Incumbent MLA, newcomer face off in two-way race in Baker Lake
“There has been a real lack of investment here”

Baker Lake candidate Karen Kabloona worked most recently as assistant deputy minister of quality of life for Nunavut’s Department of Health, which involved overseeing Nunavut’s suicide prevention strategy. (HANDOUT PHOTO)

Simeon Mikkungwak addresses the legislature in the outgoing government’s final sitting last month. He is running for a second term in Baker Lake. (FILE PHOTO)
First elected as MLA for Baker Lake in 2013, Simeon Mikkungwak hopes to hold onto his job Oct. 30 when Nunavummiut go to the polls.
Over the last four years sitting as a member of the legislative assembly, the bilingual MLA said he’s successfully advocated for a number of initiatives to boost economic development, education, cultural programs and health care services in the Kivalliq community of about 2,000 people.
“I still have some unfinished business,” Mikkungwak told Nunatsiaq News, with a little over a week left to go in this year’s election campaign.
The former community mental health and addictions counsellor had previously served in several elected roles within Baker Lake’s housing authority, hamlet council, hunters and trappers organization and district education authority.
Here are some of the issues Mikkungwak hopes to bring back to the legislature this winter:
• A newly-renovated and fully-staffed health centre: “With [Meadowbank gold mine] operating nearby, we need a larger health centre,” he said. “I want to make sure that continues.”
Work has been done on architectural plans for a future building, he said, but the Government of Nunavut has yet to allocate any funding to the project.
• A second look at the Education Act and a Nunavut University, based in Baker Lake: “The Education Act needs to be more reflective of each community in Nunavut,” he said, “to meet the needs of students who have graduated and who want to go on to college or university.”
Mikkungwak also echoes the call of Baker Lake’s hamlet council, whose mayor has written to the GN to say the community wants to serve as the home of a made-in-Nunavut university.

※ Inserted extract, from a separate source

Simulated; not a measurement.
{"formula": "ZnMn2(PO4)2·H2O", "space_group": "P2_1/c", "property": "refractive index and optical absorption", "method": {"name": "r²SCAN+U by independent particles, moved to HSE06's gap, without excitons, local fields, phonons or spin–orbit coupling", "program": "dft", "known_error": "We have no test on magnets, and in our tests on 54 other crystals with direct gaps over 1.2 eV, it missed the refractive index measured below the gap by 3% on average."}, "notes": ["In a magnet one shift for all transitions is crude, and those within an ion's own shell, which colour many such crystals, are missing.", "The onsets share the error of HSE06's gap. We have no test on such salts of divalent manganese, and in our tests on ten ionic halides without moments, to which it gave 4 to 6 eV, HSE06 was 1.1 to 2.6 eV narrower than the measured band gap.", "The remaining notes are on the crystal's structure and ground state.", "In our tests on oxides of divalent Mn or Ni, the gap in r²SCAN with a U was mostly too narrow, by up to 1.8 eV.", "r²SCAN+U can choose the wrong magnetic order, or give one to a crystal that really has none."], "caution": "The crystal's structure or ground state is in some doubt; see the notes after the results.", "structure": {"cell": {"a": 8.186, "b": 10.179, "c": 9.426, "beta": 118.08}, "sites": [["Zn", "4e", 0.0657, 0.1192, 0.4383], ["Mn", "4e", 0.2607, 0.6157, 0.7809], ["Mn", "4e", 0.4197, 0.6402, 0.5334], ["H", "4e", 0.1972, 0.0965, 0.8227], ["H", "4e", 0.2682, 0.1301, 0.0013], ["P", "4e", 0.0229, 0.1773, 0.1352], ["P", "4e", 0.3756, 0.5846, 0.1726], ["O", "4e", 0.0279, 0.7215, 0.7707], ["O", "4e", 0.1128, 0.063, 0.2583], ["O", "4e", 0.1503, 0.6322, 0.5167], ["O", "4e", 0.1642, 0.2338, 0.0869], ["O", "4e", 0.1721, 0.5326, 0.0935], ["O", "4e", 0.3049, 0.0854, 0.9275], ["O", "4e", 0.3925, 0.6852, 0.3001], ["O", "4e", 0.4115, 0.6499, 0.0427], ["O", "4e", 0.4913, 0.5316, 0.7524]], "relaxed_in": "r²SCAN+U (U = 1.7 eV on Mn)", "starting_structure": "a measured one from the Crystallography Open Database"}, "values": {"refractive_index_at_long_wavelengths": 1.67, "electronic_permittivity": 2.79, "refractive_index_at_589_nm": 1.69, "refractive_index_at_589_nm_by_polarisation": {"nearly perpendicular to the bc plane": 1.67, "along b": 1.69, "at 5° from c": 1.7}, "birefringence_at_long_wavelengths": 0.033, "birefringence_at_589_nm": 0.035, "abbe_number": 64, "onset_of_direct_absorption_at_1_per_μm_eV": 6.1, "onset_above_band_gap_eV": 1.3, "onset_of_direct_absorption_at_10_per_μm_eV": 7.35, "direct_absorption_at_589_nm_per_μm": 0, "efficiency_of_an_ideal_solar_cell_0.5_μm_thick_by_direct_absorption_percent": 0.0}, "ground_state": {"method": "r²SCAN+U", "program": "dft", "energy_above_hull_meV_per_atom": 0, "magnetic_order": "antiferromagnetic"}, "notes_on_the_results": {"notes": ["Every transition is moved up by 1.12 eV, which makes the least direct gap 4.79 eV, as in HSE06. That is also its band gap.", "The transition across r²SCAN+U's least direct gap, at Γ, is forbidden or nearly so: its Kane energy 2|p|²/m is under 0.01 eV. The first transition at that point whose mean Kane energy is 1 eV or more lies 2.33 eV higher.", "Direct absorption that is under 1 per μm, but can still matter in a thick piece, begins at the least direct gap of 4.79 eV.", "Some polarisation reaches 1 per μm at 6.01 eV, and at 6.21 eV all of them do, a spread of 0.21 eV. The first polarisation lies perpendicular to the bc plane and the last at 19° from c, 70° apart.", "The remaining notes are on the crystal's structure and ground state.", "In rougher runs, whose k-points may differ, another magnetic order lies only 1.8 meV per Mn above the one that is given, and has a gap in r²SCAN+U that is about 0.3 eV narrower."]}, "run_times": {"this_property": ["HSE06 single point with band energies (64 atoms, 8 k-points, bands at 5 k-points, spin-polarised): 99 s on 32 vCPUs (AMD EPYC).", "r²SCAN+U single point with independent-particle optics (64 atoms, 60 k-points, 30-point k-mesh for the optics, 418 bands, k·p interpolation between the k-points, spin-polarised): 5.3 min on 16 vCPUs (AMD EPYC).", "r²SCAN+U single point with independent-particle optics (64 atoms, 60 k-points, 1 k-point for the optics, 140 empty bands, spin-polarised): 6.7 min on 16 vCPUs (AMD EPYC).", "Together these used 4.1 vCPU-hours."]}}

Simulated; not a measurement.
{"formula": "SrAg10Al2", "space_group": "Fmmm", "property": "relaxed structure and formation energy", "method": {"name": "r²SCAN", "program": "dft", "known_error": "On alloys and other crystals with few anions or none in our tests, it missed measured formation enthalpies by 0.05 eV per atom and volumes by 1.5% on average. Its competing phases and elements may have used any of our builds. Put on one zero, their energies agreed within 0.13 meV per atom in nine of ten, but about one magnetic run in fifty ended in another state."}, "notes": ["A learned potential took the relaxation's first steps, and DFT finished it. No distortion of lower symmetry was looked for, except any that an order of spins or orbitals brings, so the crystal may be unstable against one.", "The hull is built from a list of measured and predicted phases of these elements, in the same method. Most of those were relaxed by a learned potential and then loosely by DFT, which in a few left the potential's cell as it was.", "In our tests the cohesive energies of 22 transition metals missed by 0.4 eV per atom on average, and a compound carries its elements' errors in proportion.", "The states at the Fermi level are averaged over about 0.1 eV.", "A label such as Ag1 counts that element's sites, in the structure's order.", "The formation energy is relative to fcc Sr (ferromagnetic in r²SCAN, unlike the real metal; the moments lower that metal by about 8 meV per Sr atom), fcc Ag and fcc Al.", "Our list of phases has no other structure of this formula, so none was compared."], "values": {"formation_energy_eV_per_atom": -0.116, "energy_above_hull_meV_per_atom": 17, "cohesive_energy_eV_per_atom": 3.01, "band_gap_eV": 0.0, "states_at_fermi_level_per_eV_per_atom": 0.27, "unenhanced_sommerfeld_coefficient_mJ_per_K2_per_mol_of_atoms": 0.65, "density_g_per_cm3": 8.29, "volume_Å3_per_atom": 18.8, "magnetic_order": "none", "dimensions_of_bonding": 3, "is_polar": false, "nearest_neighbours_Å": {"Ag–Al": 2.7, "Ag–Ag": 2.71, "Sr–Ag": 3.33}, "neighbours": {"Sr": "16 Ag (4 at 3.33, 8 at 3.46 and 4 at 3.55 Å) and 4 Al at 3.70 Å", "Ag1": "10 Ag (2 at 2.71, 4 at 2.79 and 4 at 2.97 Å) and 2 Sr at 3.55 Å [icosahedron]", "Ag2": "2 Al at 2.70 Å, 8 Ag at 2.79 to 3.20 Å and 2 Sr at 3.46 Å [distorted icosahedron]", "Ag3": "2 Al at 2.82 Å, 11 Ag (7 at 2.86 to 2.97 and 4 at 3.37 to 3.38 Å) and 1 Sr at 3.33 Å", "Al": "8 Ag (4 at 2.70 and 4 at 2.82 Å), 2 Al at 2.71 Å and 2 Sr at 3.70 Å [icosahedron]"}, "lowest_mixture_of_other_formulas": [{"formula": "Sr2Ag6Al3", "space_group": "R-3c", "share_of_atoms": 0.423, "formation_energy_eV_per_atom": -0.286, "structure_is_by_analogy": true}, {"formula": "Ag", "share_of_atoms": 0.385}, {"formula": "Ag4Al", "space_group": "P2_13", "share_of_atoms": 0.192, "formation_energy_eV_per_atom": -0.062, "structure_is_by_analogy": true}], "energy_above_that_mixture_meV_per_atom": 17}, "structure": {"cell": {"a": 5.415, "b": 13.112, "c": 13.767}, "sites": [["Sr", "4a", 0, 0, 0], ["Ag", "8e", 0.25, 0.25, 0], ["Ag", "16m", 0, 0.1098, 0.3838], ["Ag", "16m", 0, 0.1725, 0.1771], ["Al", "8d", 0.25, 0, 0.25]], "relaxed_in": "r²SCAN", "before_relaxation": {"source": "a calculated one from the Alexandria database", "space_group": "Fmmm", "cell": {"a": 5.457, "b": 13.258, "c": 13.926}, "sites": [["Sr", "4a", 0, 0, 0], ["Ag", "8e", 0.25, 0.25, 0], ["Ag", "16m", 0, 0.1084, 0.3846], ["Ag", "16m", 0, 0.1716, 0.1776], ["Al", "8d", 0.25, 0, 0.25]]}}, "notes_on_the_results": {"notes": ["The relaxed crystal is itself among the listed phases, one from Alexandria.", "No lower state came from starting with parallel spins."]}, "run_times": {"relaxation_and_ground_state": ["The learned potential PET-MAD, first guess at the structure, which DFT may not use (13 atoms): 14 s on 4 vCPUs (Intel Xeon).", "r²SCAN single point, 2 runs (13 atoms): 15 s (160 k-points, light settings) and 17 s (45 k-points, spin-polarised) on 4 vCPUs (AMD EPYC).", "r²SCAN single point, 3 runs (13 atoms): from 9 s (160 k-points, spin-polarised, light settings) to 13 s (384 k-points) on 16 vCPUs (AMD EPYC), summing to 31 s.", "r²SCAN relaxation (13 atoms, 160 k-points, 5 steps): 11 s on 16 vCPUs (AMD EPYC).", "r²SCAN single point with band energies (13 atoms, 192 k-points, bands at 160 k-points): 25 s on 16 vCPUs (AMD EPYC).", "Together these used 21 vCPU-minutes."]}}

In 2014, Agnico Eagle Mines Ltd. pledged to contribute $5 million towards a Nunavut university, once the project got GN support. With the proximity of the company’s Meadowbank mine to Baker Lake, Mikkungwak wants to build on their support to help realize the project.
• Airport runway and technology upgrades: Mikkungwak wants to see an expanded runway built so Baker Lake’s airport can serve as more of a hub for the region. Currently, the only passenger aircraft that lands in the community is the Dash-8.
He has also asked to have the airport’s communications technology—or instrument package—updated.
• Renovations to the Martha Taliruq elders centre: Mikkungwak wants to see the local elders’ care facility expanded and its staff trained to deliver higher levels of care.
He said the eight-bed Martha Taliruq centre, run by the community’s hospice society, is often full. And while its staff members oversee the centre’s operations, they are not professional health care providers.
* * *
Karen Kabloona has a number of years of experience working at the legislative assembly, thought not as an elected member. She hopes to change that this year, as the only other candidate running in her hometown of Baker Lake.
Kabloona has a business degree from the University of Calgary and has studied tourism management at Thompson Rivers University.
And she has a lengthy resumé with the GN, most recently as the associate deputy minister for quality of life within the Department of Health, where her role was to oversee the territory’s suicide prevention strategy.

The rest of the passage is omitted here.